ALCHEMY by Alison Gardiner. Book review

ALCHEMY by Alison Gardiner, Matador, Leics, UK p/b £7.99 (UK) 221 pages, www.troubador.co.uk/matador

Reviewed by Pauline Morgan

It is usual for later books in a series to give a hint that there are other stories that lead up to the one you intend to read. At a minimum, it is wise to list other publications at the start of the volume. With Alchemy you come to it cold, but it soon becomes clear that there is something missing. We have Alex, a fourteen-year-old boy, in a place where animals talk and are told that he is English and looking for his missing parents, facts that tend to get lost within the rest of the story. Having said that, this is a book that would clearly appeal to youngsters in the eleven to thirteen age group.

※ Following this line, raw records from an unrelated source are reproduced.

Formula & System & Theory & Remark & Onset of the O K-edge absorption (where the cross-section reaches 0.25 Mb) [eV] & Centroid of the O K-edge absorption (over 528 to 548 eV) [eV] & Peak energy of the O K-edge absorption (1st of 4 peaks) [eV] & Peak energy of the O K-edge absorption (2nd of 4 peaks) [eV] & Peak energy of the O K-edge absorption (3rd of 4 peaks) [eV] & Peak energy of the O K-edge absorption (4th of 4 peaks) [eV] \\
\hline
amorphous InGaZnO4 & O atom (neighbours In at 2.11 Å (which has 5 O), In at 2.12 Å (5 O), In at 2.13 Å (5 O); 2.81 Å from the defect) at an O vacancy (charge 0; the missing O was bonded to 1 In, 1 Ga and 1 Zn; nearest metals Ga at 1.7 Å, Zn at 1.8 Å, In at 2.4 Å, Zn at 3.2 Å and In at 3.4 Å), 1 eV broadening, energy scale calibrated to ZnO's measured peak & r2SCAN with a full core hole & such values missed their lab check; a learned potential made the glass & 531.25 & 538.32 & 532.7 & 535.8 & 539.5 & 544.3 \\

Simulation summary

FeRhO4 (space group Cmmm) by r2SCAN+U -> highest magnetic moment on any atom 3.87 Bohr magnetons, saturation magnetization 0.00 T, abs(P(E_F)) 0.0 %, energy of the lowest non-ferromagnetic order relative to the ferromagnetic state -18 meV per magnetic atom
Cu3O4 (space group P21/c) by HSE06 -> highest magnetic moment on any atom 0.46 Bohr magnetons, saturation magnetization 0.16 T
CoThI6 (space group R-3) by r2SCAN+U+rVV10 -> highest magnetic moment on any atom 2.65 Bohr magnetons, saturation magnetization 0.00 T, energy of the lowest non-ferromagnetic order relative to the ferromagnetic state -1 meV per magnetic atom
KCrO(SO4) (space group C2/c) by r2SCAN+U (remark: the magnetic order is undecided) -> highest magnetic moment on any atom 2.39 Bohr magnetons, saturation magnetization 0.00 T, energy of the lowest non-ferromagnetic order relative to the ferromagnetic state -1 meV per magnetic atom
VS4 (space group C2/c) by r2SCAN+rVV10 -> highest magnetic moment on any atom 1.00 Bohr magnetons, saturation magnetization 0.00 T, energy of the lowest non-ferromagnetic order relative to the ferromagnetic state -137 meV per magnetic atom
NaCoIn5 (space group P4/mmm) by r²SCAN -> highest magnetic moment on any atom 0.76 Bohr magnetons, saturation magnetization 0.04 T, abs(P(E_F)) 2 %, energy of the lowest non-ferromagnetic order relative to the ferromagnetic state 8 meV per magnetic atom
Y3Mn4ZnAl (space group C2/m) by r2SCAN+rVV10 -> highest magnetic moment on any atom 3.85 Bohr magnetons, saturation magnetization 0.44 T, abs(P(E_F)) 3 %, energy of the lowest non-ferromagnetic order relative to the ferromagnetic state -106.5 meV per magnetic atom
CaFe2GeO6 (space group C2) by r2SCAN+U -> highest magnetic moment on any atom 4.00 Bohr magnetons, saturation magnetization 0.00 T, energy of the lowest non-ferromagnetic order relative to the ferromagnetic state -150 meV per magnetic atom
Cs2NaEuBr6 (space group Fm-3m) by r2SCAN+rVV10 (remark: the magnetic order is undecided) -> highest magnetic moment on any atom 6.23 Bohr magnetons, saturation magnetization 0.00 T, energy of the lowest non-ferromagnetic order relative to the ferromagnetic state -1 meV per magnetic atom
distorted trirutile CrTa2O6 by r2SCAN+U+rVV10 -> highest magnetic moment on any atom 3.03 Bohr magnetons, saturation magnetization 0.00 T, energy of the lowest non-ferromagnetic order relative to the ferromagnetic state -3 meV per magnetic atom
YbBi2O4Cl (space group P4/mmm) by r²SCAN -> highest magnetic moment on any atom 0.91 Bohr magnetons, saturation magnetization 0.00 T, energy of the lowest non-ferromagnetic order relative to the ferromagnetic state -3 meV per magnetic atom [experiment: saturation moment per atom = 0.225 μB (tetragonal P4/mmm, powder, in a saturating field, 0.4 K, isothermal magnetization up to 70 kOe)]
Mn5P2Se2 (space group P-4m2) by r²SCAN (remark: the magnetic order is undecided) -> highest magnetic moment on any atom 4.17 Bohr magnetons, saturation magnetization 0.00 T, energy of the lowest non-ferromagnetic order relative to the ferromagnetic state -480.7 meV per magnetic atom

At the PET-OMAD-S (machine-learned potential) level, Cu10Hg4AlGa (Cmmm) (remark: doubtful: the cell and its end members may not have kept one structure) shows a mixing enthalpy with respect to I4/mmm Cu5Hg2Al and I4/mmm Cu5Hg2Ga of -0.133 meV/atom.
[DFT (PBEsol)] Ruddlesden-Popper Sr2FeO4: room-temperature resistivity = 62.0 uOhm cm
[r2SCAN meta-GGA] Ca4GeS5 (I4, no. 79) (remark: signs depend on the cell's orientation): ionic contribution to the electro-optic coefficient r33 = -5.94 pm/V, ionic contribution to the electro-optic coefficient r51 = -7.35 pm/V, ionic contribution to the electro-optic coefficient r41 = 1.35 pm/V, ionic contribution to the electro-optic coefficient r13 = -0.56 pm/V
[r2SCAN meta-GGA] SrO3 (Aea2, no. 41) (remark: signs depend on the cell's orientation): d33 coefficient for second-harmonic generation = -3.45 pm/V, d32 coefficient for second-harmonic generation = 1.69 pm/V, d31 coefficient for second-harmonic generation = 0.55 pm/V
[r²SCAN+rVV10] Cs2SnAs2 (Ibam, no. 72) (remark: without LO-TO splitting): highest optical phonon frequency at Γ = 232 1/cm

{"compound": "Li4Er4Co7Ni3", "space_group": "R-3m", "method": "DFT-PBE", "formation energy per atom [eV/atom]": -0.12}
{"compound": "In2SrSi2", "space_group": "I4/mmm, no. 139", "method": "PBE+D3(BJ)", "remark": "doubtful: it includes the strain energy of another functional's geometry", "formation energy per atom [eV/atom]": -0.12}
{"compound": "Mn3CuIn10", "space_group": "P63/mmc", "method": "DFT-PBE", "formation energy per atom [eV/atom]": 0.13}
{"compound": "RbYOSe", "space_group": "Pmm2", "method": "DFT-r2SCAN", "formation energy per atom [eV/atom]": -2.21}
{"compound": "tetradymite-type Sb2SeTe2", "method": "DFT (LDA)", "formation energy per atom [eV/atom]": -0.20}
{"compound": "HfNb2N3", "space_group": "P4/mmm", "method": "DFT-PBE", "remark": "doubtful: it includes the strain energy of another functional's geometry", "formation energy per atom [eV/atom]": -1.22}
{"compound": "SnPdAgAu", "space_group": "P3m1, no. 156", "method": "DFT-PBE", "remark": "doubtful: it includes the strain energy of another functional's geometry", "formation energy per atom [eV/atom]": 0.09}
{"compound": "GeC", "space_group": "Imm2", "method": "rev-vdW-DF2", "formation energy per atom [eV/atom]": 0.76}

Although we are not told until some time later the reason why, Alex, his hamster and several animals are flying on the backs of winged crocodiles with a wizard on their way to a waterfall. They are actually looking for time tears which might help finding his parents. They get side-tracked by the hunt for Luke, another fourteen-year old, who was captured by goblins after they killed his parents. Like all good books for this age group, the parents have been side-lined. The only adults are two wizards, and one of those, Zorrin, has been ensnared by a sapphire that is turning him from benevolent to evil. Alex and friends, which include a snake, a bear and a monkey, have two tasks. First, they need to save Tariq the bear, who has been turned into a small stone ornament by a gargoyle, then they have to get the sapphire away from Zorrin and dispose of it. To do this they need the help of the Stone Lions and a tribe of armadillos, in particular, Beryl who is very mean-tempered. Beryl and Skoodle the hamster become instant enemies.

Despite the seriousness of the quests, the interplay between the characters is fun, each having their own characteristics. With a relatively large cast, there is no danger of a young reader mixing them up. This is a place where the impossible can happen – like ostriches flying – because the land oozes magic.

There are two things that will hinder this book reaching the right audience. The cover, which would be appropriate on an adult novel, does not indicate that the contents are eminently suitable for pre-teens. The title, too, would put off many readers of this age group as most would not know what it meant. Change those to attract the right audience and this will be enjoyed as a fast-paced, all-action fantasy novel.